Task Frequency Notes
Wipe blade, apply light oil After every use Prevents pitch buildup and rust
Clean pitch and resin After every resinous wood session Mineral spirits or dedicated pitch remover
Inspect blade set (tooth lean) Every 5–10 hours of use Look for teeth leaning the same direction — indicates the set is gone
Replace bow saw blade Every 8–15 hours of cutting Earlier if blade smokes or requires heavy force
Replace folding saw blade Every 15–25 hours of cutting Most brands sell replacement blades inexpensively
Inspect frame welds and joints Annually Look for cracks at the tension tube connections on bow saws
Oil wooden handles Annually (or if handle looks dry) Boiled linseed oil, one coat, let dry 48 hours before use

Setting and sharpening panel saws (non-hardened blades)

Traditional panel saws — fixed-plate hand saws with non-hardened teeth — can be sharpened and re-set, a skill worth knowing for any hand saw intended for long-term use. This does not apply to modern hardened-tooth bow saw or folding saw blades, which cannot be dressed with standard files.

Saw set refers to the amount the teeth are bent alternately left and right of the blade centerline. Proper set creates a kerf slightly wider than the blade thickness, preventing binding. Over time and sharpening, the set is reduced and the saw begins to bind.
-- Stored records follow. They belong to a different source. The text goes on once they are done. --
Calculated properties

## gas-phase reaction SiCl3(OSiH3) → SiCl2(OSiH3) + Cl
a collision-limit estimate on PBE0-D3(BJ) results
remark: not checked against measurements
log10 of an upper bound on the high-pressure rate constant in s⁻¹ (200 °C): -32.8
log10 of an upper bound on the high-pressure rate constant in s⁻¹ (300 °C): -24.1
log10 of an upper bound on the high-pressure rate constant in s⁻¹ (400 °C): -17.9

## single O atom inserted into amorphous Ta₅₀Si₂₀N₃₀, in one cell, at the highest saddle of the easiest endless path, with nearby atoms Si 1.75, Ta 2.05, Ta 2.19, Ta 2.21 Å away
r2SCAN results
remark: a learned potential made the glass; no mode is imaginary here, as the unstable one also moves the host
vibrational frequency of O in the fixed host (lowest of three modes): 219 cm⁻¹
vibrational frequency of O in the fixed host (middle of three modes): 499 cm⁻¹
vibrational frequency of O in the fixed host (highest of three modes): 617 cm⁻¹

## osmium (P6₃/mmc), suspended (101̄0)-oriented film, 1.19 nm in thickness,, 10 atomic layers, both surfaces Os-terminated and cleaved 0.79 Å above the next layer, T = 300 K, transport along [0001]
PBEsol + non-self-consistent spin-orbit coupling on rescaled r2SCAN geometries results
remark: not checked against measurements; functionals differ widely on its moments
ballistic conductance per width (Fermi level shifted by -0.2 eV): 14.7 G₀/nm
ballistic conductance per width (Fermi level shifted by -0.1 eV): 13.2 G₀/nm
ballistic conductance per width (Fermi level shifted by +0.1 eV): 13.5 G₀/nm
ballistic conductance per width (Fermi level shifted by +0.2 eV): 13.7 G₀/nm

## HfSiO4 (I41/amd), B on Si's site next to interstitial H, charge 0, C1 symmetry, local vibrational mode: the 4th highest of 4, shared by the defect's B and H, in a phonon gap
r2SCAN results
share of the mode's kinetic energy (on the defect's B): 0.41
share of the mode's kinetic energy (on an O 1.39 Å from the defect's B, the higher in share of 2 such): 0.13
share of the mode's kinetic energy (on the defect's H): 0.12
share of the mode's kinetic energy (on an O 1.41 Å from the defect's B): 0.08
share of the mode's kinetic energy (on an O 1.39 Å from the defect's B, the lower in share of 2 such): 0.08
share of the mode's kinetic energy (on an O 0.97 Å from the defect's H): 0.06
First-principles data

HSE06-D3(BJ)//r²SCAN+rVV10 with a ωB97M-V cluster correction predicts that the etch step H2O2(g) → H2O (near the surface, with no covalent bond to it) + O (on its neighbour Si), with the surface's Si-Si parted (the first reaction of H2O2 near the C-Si dimer bond of (*Si)2(*SiH)CH; C in place of the reacting Si atom) on Si(100)-(2×1) passivated with one H per dimer atom (two per dimer) (1.18 nm² supercell) (remark: not checked against measurements) has a pre-reaction adsorption energy, negative for a bound state of -0.37 eV and an E(product) − E(separated reactants) of -2.02 eV.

To re-set: 1. Clamp the saw plate in a vise, teeth up, at working height 2. Use a saw set tool (an inexpensive dedicated tool) to bend every other tooth to the left; rotate and bend the remaining teeth to the right 3. Set depth: for a general-purpose panel saw on dry wood, 0.010–0.015 inches (0.25–0.38 mm) of set per side is functional

To sharpen: 1. Secure the saw in the vise; illuminate the teeth with a light source angled to show reflections 2. Use a triangular taper file (appropriate size for the TPI — typically 6-inch / 15 cm for 8–10 TPI saws) 3. File each tooth at the original bevel angle (typically 65–75° to the plate for crosscut geometry); maintain consistent pressure and file count per tooth 4. Alternate sides: file one tooth, skip the next; rotate and file the skipped teeth 5. A sharp tooth has no reflective flat on its tip — it terminates in a point

After sharpening, run the flat of a stone lightly along both sides of the blade to remove burrs, then apply oil before storage. A freshly set and sharpened panel saw cuts significantly cleaner than a new low-cost saw from a box store.

Checklist

  • Own at least one bow saw (21-inch / 53 cm minimum) with one spare blade for home and vehicle use
  • Include a folding saw (Bahco Laplander or equivalent, 7 TPI) in each pack and vehicle kit
  • Match blade TPI to primary use: 4–5 TPI for green firewood, 7 TPI for general field use
  • Test the blade lock on any folding saw before every use; replace if the lock feels loose
  • Stock pitch remover or mineral spirits for cleaning after work on resinous wood
  • Practice full-stroke technique — score first, full blade length on every stroke, wedge green logs

Saws complement axes in the firewood-processing workflow: an axe splits rounds that a saw bucks from a log. The two tools together handle the full sequence from tree to stove-length wood without requiring powered equipment. For processing significant volumes of storm-damaged wood or building material, see chainsaw for when powered tools become worth the complexity. When saws are used for joinery rather than rough cutting — cross-cuts, tenons, and frame work — see carpentry for the technique and layout methods that apply.